Exercise description: Set down all of the data that follows, keeping every character.

Data extract:
• • • • • • •

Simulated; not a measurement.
{"formula": "Na6ZnCl8", "space_group": "Fm-3m", "property": "band gap", "method": {"name": "HSE06, without phonons or spin–orbit coupling, but for the values that name the coupling", "program": "dft"}, "structure": {"cell": {"a": 11.129}, "sites": [["Na", "24d", 0, 0.25, 0.25], ["Zn", "4a", 0, 0, 0], ["Cl", "8c", 0.25, 0.25, 0.25], ["Cl", "24e", 0.2244, 0, 0]], "relaxed_in": "r²SCAN", "starting_structure": "a calculated one, made by putting other elements into a structure from the Materials Project or the Crystallography Open Database and relaxing it with the learned potential PET-OMat"}, "values": {"band_gap_eV": 5.89, "gap_type": "direct", "valence_top_at": "Γ", "conduction_bottom_at": "Γ", "least_direct_gap_eV": 5.89, "band_gap_with_spin_orbit_eV": 5.89}, "ground_state": {"method": "r²SCAN", "program": "dft", "energy_above_hull_meV_per_atom": 16, "band_gap_eV": 5.06, "magnetic_order": "none"}, "notes_on_the_results": {"notes": ["The valence bands are as high at X, to within 0.01 eV.", "Spin–orbit coupling doesn't change the gap in r²SCAN on this structure, and so is taken not to change HSE06's."], "on_the_method": {"known_error": "In our tests on ten ionic halides to which it gave 4 to 6 eV, HSE06 was 1.1 to 2.6 eV narrower than the measured band gap."}}, "run_times": {"this_property": ["HSE06 single point with band energies (15 atoms, 16 k-points, bands at 2 k-points): 21 s on 16 vCPUs (Intel Xeon).", "r²SCAN+SOC single point with band energies (15 atoms, 3×3×3 k-mesh, with a search for the band edges over many further k-points): 8 s on 16 vCPUs (Intel Xeon).", "Together these used 7.7 vCPU-minutes.", "Of these, the runs added for a study of the band edges with spin–orbit coupling (methods run: r²SCAN+SOC) used 2.1 vCPU-minutes.", "A calculation may also rest on runs that weren't added for it."]}}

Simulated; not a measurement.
{"formula": "Co2FeSe4", "space_group": "Cm", "property": "band gap", "method": {"name": "HSE06, without phonons or spin–orbit coupling", "program": "dft", "known_error": "In our tests HSE06 left no gap in two magnets that are measured to have one of about 1 eV or more."}, "notes": ["The calculation keeps the crystal's symmetry, so it could miss a gap that needs orbitals or charges to order, or atoms to pair.", "The remaining notes are on the crystal's structure and ground state.", "Without a U, r²SCAN can turn an insulating sulfide or selenide with moments into a metal, as r²SCAN did GaV₄S₈ in our tests, though most such metals had no gap in HSE06 either.", "r²SCAN can give a metal moments that are too large, or that the real one lacks, and can choose the wrong order."], "caution": "The crystal's structure or ground state is in some doubt; see the notes after the results.", "values": {"band_gap_eV": 0.0}, "structure": {"cell": {"a": 12.481, "b": 3.649, "c": 6.19, "beta": 120.09}, "sites": [["Co", "2a", 0, 0, 0], ["Co", "2a", 0.2754, 0, 0.2854], ["Fe", "2a", 0.5104, 0, 0.5561], ["Se", "2a", 0.1367, 0, 0.8392], ["Se", "2a", 0.3765, 0, 0.7452], ["Se", "2a", 0.6213, 0, 0.2934], ["Se", "2a", 0.8922, 0, 0.2405]], "relaxed_in": "r²SCAN", "starting_structure": "a calculated one from the Alexandria database"}, "ground_state": {"method": "r²SCAN", "program": "dft", "energy_above_hull_meV_per_atom": 93, "band_gap_eV": 0.0, "magnetic_order": "antiferromagnetic"}, "notes_on_the_results": {"notes": ["The remaining notes are on the crystal's structure and ground state.", "Another structure of this formula, one from the Materials Project in space group C2/m, lies 28 meV per atom below the crystal.", "In its magnetic order, a distortion strains the crystal by up to 1.5% and shifts atoms by up to 0.05 Å, which is averaged out in the structure that is given."]}, "run_times": {"this_property": ["HSE06 single point with band energies (14 atoms, 72 k-points, bands at 12 k-points, spin-polarised): 3.6 h on 16 vCPUs (Intel Xeon).", "PBEsol+U single point, 6 runs (14 atoms, 12 k-points, spin-polarised): 17 s to 2.3 min each on 4 vCPUs (Intel Xeon), summing to 3.9 min.", "PBEsol+U search for the lowest filling of the orbitals (14 atoms, 12 k-points, spin-polarised, light settings): 11 min on 4 vCPUs (Intel Xeon).", "HSE06 single point with band energies (14 atoms, 72 k-points, bands at 12 k-points, spin-polarised): 4.5 min on 16 vCPUs (Intel Xeon).", "Together these used 60 vCPU-hours."]}}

• • • • • • •

Response:
Simulated; not a measurement.
{"formula": "Na6ZnCl8", "space_group": "Fm-3m", "property": "band gap", "method": {"name": "HSE06, without phonons or spin–orbit coupling, but for the values that name the coupling", "program": "dft"}, "structure": {"cell": {"a": 11.129}, "sites": [["Na", "24d", 0, 0.25, 0.25], ["Zn", "4a", 0, 0, 0], ["Cl", "8c", 0.25, 0.25, 0.25], ["Cl", "24e", 0.2244, 0, 0]], "relaxed_in": "r²SCAN", "starting_structure": "a calculated one, made by putting other elements into a structure from the Materials Project or the Crystallography Open Database and relaxing it with the learned potential PET-OMat"}, "values": {"band_gap_eV": 5.89, "gap_type": "direct", "valence_top_at": "Γ", "conduction_bottom_at": "Γ", "least_direct_gap_eV": 5.89, "band_gap_with_spin_orbit_eV": 5.89}, "ground_state": {"method": "r²SCAN", "program": "dft", "energy_above_hull_meV_per_atom": 16, "band_gap_eV": 5.06, "magnetic_order": "none"}, "notes_on_the_results": {"notes": ["The valence bands are as high at X, to within 0.01 eV.", "Spin–orbit coupling doesn't change the gap in r²SCAN on this structure, and so is taken not to change HSE06's."], "on_the_method": {"known_error": "In our tests on ten ionic halides to which it gave 4 to 6 eV, HSE06 was 1.1 to 2.6 eV narrower than the measured band gap."}}, "run_times": {"this_property": ["HSE06 single point with band energies (15 atoms, 16 k-points, bands at 2 k-points): 21 s on 16 vCPUs (Intel Xeon).", "r²SCAN+SOC single point with band energies (15 atoms, 3×3×3 k-mesh, with a search for the band edges over many further k-points): 8 s on 16 vCPUs (Intel Xeon).", "Together these used 7.7 vCPU-minutes.", "Of these, the runs added for a study of the band edges with spin–orbit coupling (methods run: r²SCAN+SOC) used 2.1 vCPU-minutes.", "A calculation may also rest on runs that weren't added for it."]}}

Simulated; not a measurement.
{"formula": "Co2FeSe4", "space_group": "Cm", "property": "band gap", "method": {"name": "HSE06, without phonons or spin–orbit coupling", "program": "dft", "known_error": "In our tests HSE06 left no gap in two magnets that are measured to have one of about 1 eV or more."}, "notes": ["The calculation keeps the crystal's symmetry, so it could miss a gap that needs orbitals or charges to order, or atoms to pair.", "The remaining notes are on the crystal's structure and ground state.", "Without a U, r²SCAN can turn an insulating sulfide or selenide with moments into a metal, as r²SCAN did GaV₄S₈ in our tests, though most such metals had no gap in HSE06 either.", "r²SCAN can give a metal moments that are too large, or that the real one lacks, and can choose the wrong order."], "caution": "The crystal's structure or ground state is in some doubt; see the notes after the results.", "values": {"band_gap_eV": 0.0}, "structure": {"cell": {"a": 12.481, "b": 3.649, "c": 6.19, "beta": 120.09}, "sites": [["Co", "2a", 0, 0, 0], ["Co", "2a", 0.2754, 0, 0.2854], ["Fe", "2a", 0.5104, 0, 0.5561], ["Se", "2a", 0.1367, 0, 0.8392], ["Se", "2a", 0.3765, 0, 0.7452], ["Se", "2a", 0.6213, 0, 0.2934], ["Se", "2a", 0.8922, 0, 0.2405]], "relaxed_in": "r²SCAN", "starting_structure": "a calculated one from the Alexandria database"}, "ground_state": {"method": "r²SCAN", "program": "dft", "energy_above_hull_meV_per_atom": 93, "band_gap_eV": 0.0, "magnetic_order": "antiferromagnetic"}, "notes_on_the_results": {"notes": ["The remaining notes are on the crystal's structure and ground state.", "Another structure of this formula, one from the Materials Project in space group C2/m, lies 28 meV per atom below the crystal.", "In its magnetic order, a distortion strains the crystal by up to 1.5% and shifts atoms by up to 0.05 Å, which is averaged out in the structure that is given."]}, "run_times": {"this_property": ["HSE06 single point with band energies (14 atoms, 72 k-points, bands at 12 k-points, spin-polarised): 3.6 h on 16 vCPUs (Intel Xeon).", "PBEsol+U single point, 6 runs (14 atoms, 12 k-points, spin-polarised): 17 s to 2.3 min each on 4 vCPUs (Intel Xeon), summing to 3.9 min.", "PBEsol+U search for the lowest filling of the orbitals (14 atoms, 12 k-points, spin-polarised, light settings): 11 min on 4 vCPUs (Intel Xeon).", "HSE06 single point with band energies (14 atoms, 72 k-points, bands at 12 k-points, spin-polarised): 4.5 min on 16 vCPUs (Intel Xeon).", "Together these used 60 vCPU-hours."]}}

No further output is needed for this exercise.